More Notes on Opening Day(s)
The MVP debate: After 1 game out of 2430, Hideki Matsui is the leading candidate for AL MVP...
OK, that doesn't say a whole lot, but he had one heck of a spring. Ichiro looked solid in March as well (he hit about .500 this spring), and if he can get off to a faster start than last April (where he hit .255), we could be looking at the first .400 hitter since Ted Williams, and the first all-Japanese MVP race in history.
Of course, that would take a sub-par year from Manny, Ortiz, Shef, Vlad, etc.
On the NL MVP race, this could just be Albert Pujols' year, with Bonds on the DL. In almost 80 ABs this spring, he had 0 strikeouts. That's not a typo. Zero.
And in case you missed it, a clause in Carlos Delgado's contract gives him a bonus if he finishes 2nd in the MVP voting to Barry Bonds, but not if he's 2nd to anybody else.
That the first MLB player was unmasked as a steroid offender today shouldn't surprise anybody.
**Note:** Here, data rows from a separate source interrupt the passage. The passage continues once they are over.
Relaxed structures: Ta3Nb4

Biaxial strain was applied to Ta3Nb4 in the (110) plane. Positive strain is tensile. The atoms and the rest of the lattice relaxed, so that the only stress is the imposed one.

Ta3Nb4 (I4/mmm), relaxed in r2SCAN+D3(BJ):
{"group": "I4/mmm", "cell": {"a": 3.289, "c": 22.979}, "sites": [["Nb", "4e", 0, 0, 0.2853], ["Nb", "4e", 0, 0, 0.4286], ["Ta", "2a", 0, 0, 0], ["Ta", "4e", 0, 0, 0.1428]]}

Ta3Nb4 (I4/mmm), relaxed in HSEsol:
{"group": "I4/mmm", "cell": {"a": 3.272, "c": 22.928}, "sites": [["Nb", "4e", 0, 0, 0.285], ["Nb", "4e", 0, 0, 0.4286], ["Ta", "2a", 0, 0, 0], ["Ta", "4e", 0, 0, 0.143]]}

Ta3Nb4 (I4/mmm), -1.5% biaxial strain in the (110) plane, relaxed in r2SCAN:
{"group": "Fmmm", "cell": {"a": 4.607, "b": 4.76, "c": 22.746}, "sites": [["Nb", "8i", 0, 0, 0.2853], ["Nb", "8i", 0, 0, 0.4286], ["Ta", "4a", 0, 0, 0], ["Ta", "8i", 0, 0, 0.1427]]}

Ta3Nb4 (I4/mmm), -1.5% biaxial strain in the (110) plane, relaxed in PBEsol:
{"group": "Fmmm", "cell": {"a": 4.565, "b": 4.722, "c": 22.585}, "sites": [["Nb", "8i", 0, 0, 0.2853], ["Nb", "8i", 0, 0, 0.4286], ["Ta", "4a", 0, 0, 0], ["Ta", "8i", 0, 0, 0.1428]]}

Ta3Nb4 (I4/mmm), -1.5% biaxial strain in the (110) plane, relaxed in r2SCAN+D3(BJ):
{"group": "Fmmm", "cell": {"a": 4.582, "b": 4.735, "c": 22.635}, "sites": [["Nb", "8i", 0, 0, 0.2852], ["Nb", "8i", 0, 0, 0.4286], ["Ta", "4a", 0, 0, 0], ["Ta", "8i", 0, 0, 0.1428]]}

Ta3Nb4 (I4/mmm), -1.5% biaxial strain in the (110) plane, relaxed in HSE06:
{"group": "Fmmm", "cell": {"a": 4.595, "b": 4.756, "c": 22.717}, "sites": [["Nb", "8i", 0, 0, 0.285], ["Nb", "8i", 0, 0, 0.4285], ["Ta", "4a", 0, 0, 0], ["Ta", "8i", 0, 0, 0.143]]}

Ta3Nb4 (I4/mmm), -1.5% biaxial strain in the (110) plane, relaxed in HSEsol:
{"group": "Fmmm", "cell": {"a": 4.558, "b": 4.718, "c": 22.583}, "sites": [["Nb", "8i", 0, 0, 0.2851], ["Nb", "8i", 0, 0, 0.4285], ["Ta", "4a", 0, 0, 0], ["Ta", "8i", 0, 0, 0.143]]}

Ta3Nb4 (I4/mmm), -0.75% biaxial strain in the (110) plane, relaxed in r2SCAN:
{"group": "Fmmm", "cell": {"a": 4.642, "b": 4.717, "c": 22.919}, "sites": [["Nb", "8i", 0, 0, 0.2853], ["Nb", "8i", 0, 0, 0.4286], ["Ta", "4a", 0, 0, 0], ["Ta", "8i", 0, 0, 0.1427]]}

Ta3Nb4 (I4/mmm), -0.75% biaxial strain in the (110) plane, relaxed in PBEsol:
{"group": "Fmmm", "cell": {"a": 4.6, "b": 4.679, "c": 22.757}, "sites": [["Nb", "8i", 0, 0, 0.2853], ["Nb", "8i", 0, 0, 0.4286], ["Ta", "4a", 0, 0, 0], ["Ta", "8i", 0, 0, 0.1428]]}

Ta3Nb4 (I4/mmm), -0.75% biaxial strain in the (110) plane, relaxed in r2SCAN+D3(BJ):
{"group": "Fmmm", "cell": {"a": 4.617, "b": 4.692, "c": 22.808}, "sites": [["Nb", "8i", 0, 0, 0.2853], ["Nb", "8i", 0, 0, 0.4286], ["Ta", "4a", 0, 0, 0], ["Ta", "8i", 0, 0, 0.1428]]}

Ta3Nb4 (I4/mmm), -0.75% biaxial strain in the (110) plane, relaxed in HSE06:
{"group": "Fmmm", "cell": {"a": 4.63, "b": 4.71, "c": 22.89}, "sites": [["Nb", "8i", 0, 0, 0.285], ["Nb", "8i", 0, 0, 0.4286], ["Ta", "4a", 0, 0, 0], ["Ta", "8i", 0, 0, 0.143]]}

Ta3Nb4 (I4/mmm), -0.75% biaxial strain in the (110) plane, relaxed in HSEsol:
{"group": "Fmmm", "cell": {"a": 4.593, "b": 4.676, "c": 22.754}, "sites": [["Nb", "8i", 0, 0, 0.285], ["Nb", "8i", 0, 0, 0.4286], ["Ta", "4a", 0, 0, 0], ["Ta", "8i", 0, 0, 0.143]]}

Ta3Nb4 (I4/mmm), +0.75% biaxial strain in the (110) plane, relaxed in r2SCAN:
{"group": "Fmmm", "cell": {"a": 4.628, "b": 4.712, "c": 23.266}, "sites": [["Nb", "8i", 0, 0, 0.2853], ["Nb", "8i", 0, 0, 0.4286], ["Ta", "4a", 0, 0, 0], ["Ta", "8i", 0, 0, 0.1428]]}

Ta3Nb4 (I4/mmm), +0.75% biaxial strain in the (110) plane, relaxed in PBEsol:
{"group": "Fmmm", "cell": {"a": 4.584, "b": 4.67, "c": 23.101}, "sites": [["Nb", "8i", 0, 0, 0.2853], ["Nb", "8i", 0, 0, 0.4286], ["Ta", "4a", 0, 0, 0], ["Ta", "8i", 0, 0, 0.1428]]}

Ta3Nb4 (I4/mmm), +0.75% biaxial strain in the (110) plane, relaxed in r2SCAN+D3(BJ):
{"group": "Fmmm", "cell": {"a": 4.602, "b": 4.687, "c": 23.152}, "sites": [["Nb", "8i", 0, 0, 0.2853], ["Nb", "8i", 0, 0, 0.4286], ["Ta", "4a", 0, 0, 0], ["Ta", "8i", 0, 0, 0.1428]]}

Ta3Nb4 (I4/mmm), +0.75% biaxial strain in the (110) plane, relaxed in HSE06:
{"group": "Fmmm", "cell": {"a": 4.611, "b": 4.7, "c": 23.236}, "sites": [["Nb", "8i", 0, 0, 0.285], ["Nb", "8i", 0, 0, 0.4287], ["Ta", "4a", 0, 0, 0], ["Ta", "8i", 0, 0, 0.143]]}

Ta3Nb4 (I4/mmm), +0.75% biaxial strain in the (110) plane, relaxed in HSEsol:
{"group": "Fmmm", "cell": {"a": 4.576, "b": 4.662, "c": 23.098}, "sites": [["Nb", "8i", 0, 0, 0.2851], ["Nb", "8i", 0, 0, 0.4286], ["Ta", "4a", 0, 0, 0], ["Ta", "8i", 0, 0, 0.143]]}

Ta3Nb4 (I4/mmm), +1.5% biaxial strain in the (110) plane, relaxed in r2SCAN:
{"group": "Fmmm", "cell": {"a": 4.576, "b": 4.747, "c": 23.439}, "sites": [["Nb", "8i", 0, 0, 0.2854], ["Nb", "8i", 0, 0, 0.4286], ["Ta", "4a", 0, 0, 0], ["Ta", "8i", 0, 0, 0.1428]]}

Ta3Nb4 (I4/mmm), +1.5% biaxial strain in the (110) plane, relaxed in PBEsol:
{"group": "Fmmm", "cell": {"a": 4.538, "b": 4.705, "c": 23.273}, "sites": [["Nb", "8i", 0, 0, 0.2854], ["Nb", "8i", 0, 0, 0.4286], ["Ta", "4a", 0, 0, 0], ["Ta", "8i", 0, 0, 0.1429]]}

Ta3Nb4 (I4/mmm), +1.5% biaxial strain in the (110) plane, relaxed in r2SCAN+D3(BJ):
{"group": "Fmmm", "cell": {"a": 4.552, "b": 4.722, "c": 23.325}, "sites": [["Nb", "8i", 0, 0, 0.2853], ["Nb", "8i", 0, 0, 0.4286], ["Ta", "4a", 0, 0, 0], ["Ta", "8i", 0, 0, 0.1429]]}

Ta3Nb4 (I4/mmm), +1.5% biaxial strain in the (110) plane, relaxed in HSE06:
{"group": "Fmmm", "cell": {"a": 4.563, "b": 4.735, "c": 23.409}, "sites": [["Nb", "8i", 0, 0, 0.285], ["Nb", "8i", 0, 0, 0.4287], ["Ta", "4a", 0, 0, 0], ["Ta", "8i", 0, 0, 0.143]]}

Ta3Nb4 (I4/mmm), +1.5% biaxial strain in the (110) plane, relaxed in HSEsol:
{"group": "Fmmm", "cell": {"a": 4.527, "b": 4.697, "c": 23.27}, "sites": [["Nb", "8i", 0, 0, 0.2851], ["Nb", "8i", 0, 0, 0.4287], ["Ta", "4a", 0, 0, 0], ["Ta", "8i", 0, 0, 0.143]]}

Ta3Nb4 (I4/mmm), +1.5% biaxial strain in the (110) plane, other dimensions held, relaxed in r2SCAN:
{"group": "Fmmm", "cell": {"a": 4.677, "b": 4.747, "c": 23.439}, "sites": [["Nb", "8i", 0, 0, 0.2854], ["Nb", "8i", 0, 0, 0.4286], ["Ta", "4a", 0, 0, 0], ["Ta", "8i", 0, 0, 0.1428]]}

Ta3Nb4 (I4/mmm), +1.5% biaxial strain in the (110) plane, other dimensions held, relaxed in PBEsol:
{"group": "Fmmm", "cell": {"a": 4.635, "b": 4.705, "c": 23.273}, "sites": [["Nb", "8i", 0, 0, 0.2854], ["Nb", "8i", 0, 0, 0.4286], ["Ta", "4a", 0, 0, 0], ["Ta", "8i", 0, 0, 0.1428]]}

Ta3Nb4 (I4/mmm), +1.5% biaxial strain in the (110) plane, other dimensions held, relaxed in r2SCAN+D3(BJ):
{"group": "Fmmm", "cell": {"a": 4.652, "b": 4.722, "c": 23.325}, "sites": [["Nb", "8i", 0, 0, 0.2854], ["Nb", "8i", 0, 0, 0.4286], ["Ta", "4a", 0, 0, 0], ["Ta", "8i", 0, 0, 0.1428]]}

Ta3Nb4 (I4/mmm), +1.5% biaxial strain in the (110) plane, other dimensions held, relaxed in HSE06:
{"group": "Fmmm", "cell": {"a": 4.665, "b": 4.735, "c": 23.409}, "sites": [["Nb", "8i", 0, 0, 0.285], ["Nb", "8i", 0, 0, 0.4287], ["Ta", "4a", 0, 0, 0], ["Ta", "8i", 0, 0, 0.1429]]}

Ta3Nb4 (I4/mmm), +1.5% biaxial strain in the (110) plane, other dimensions held, relaxed in HSEsol:
{"group": "Fmmm", "cell": {"a": 4.628, "b": 4.697, "c": 23.27}, "sites": [["Nb", "8i", 0, 0, 0.2851], ["Nb", "8i", 0, 0, 0.4287], ["Ta", "4a", 0, 0, 0], ["Ta", "8i", 0, 0, 0.143]]}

That it was the Devil Rays' Alex Sanchez should. Or should it? People always throw around Bonds, Giambi and Sheffield, but why don't they mention Randy Velarde or Benito Santiago, the two other names in the BALCO scandal?
Yesterday for lunch I went to stop in an Italian deli down the street, only to find that they were closed on Sundays. Across the street, there was a Subway restaurant. This was hugely disappointing, because although Subway isn't horrible, it's nowhere near what you'd get at a real Italian deli. And when you have your heart set on great food, you're extremely let down when you have to go to a marginal fast-food joint like Subway.
My point is, now I know how Red Sox fans must have felt when they got Clement and Wells instead of Pavano and Johnson.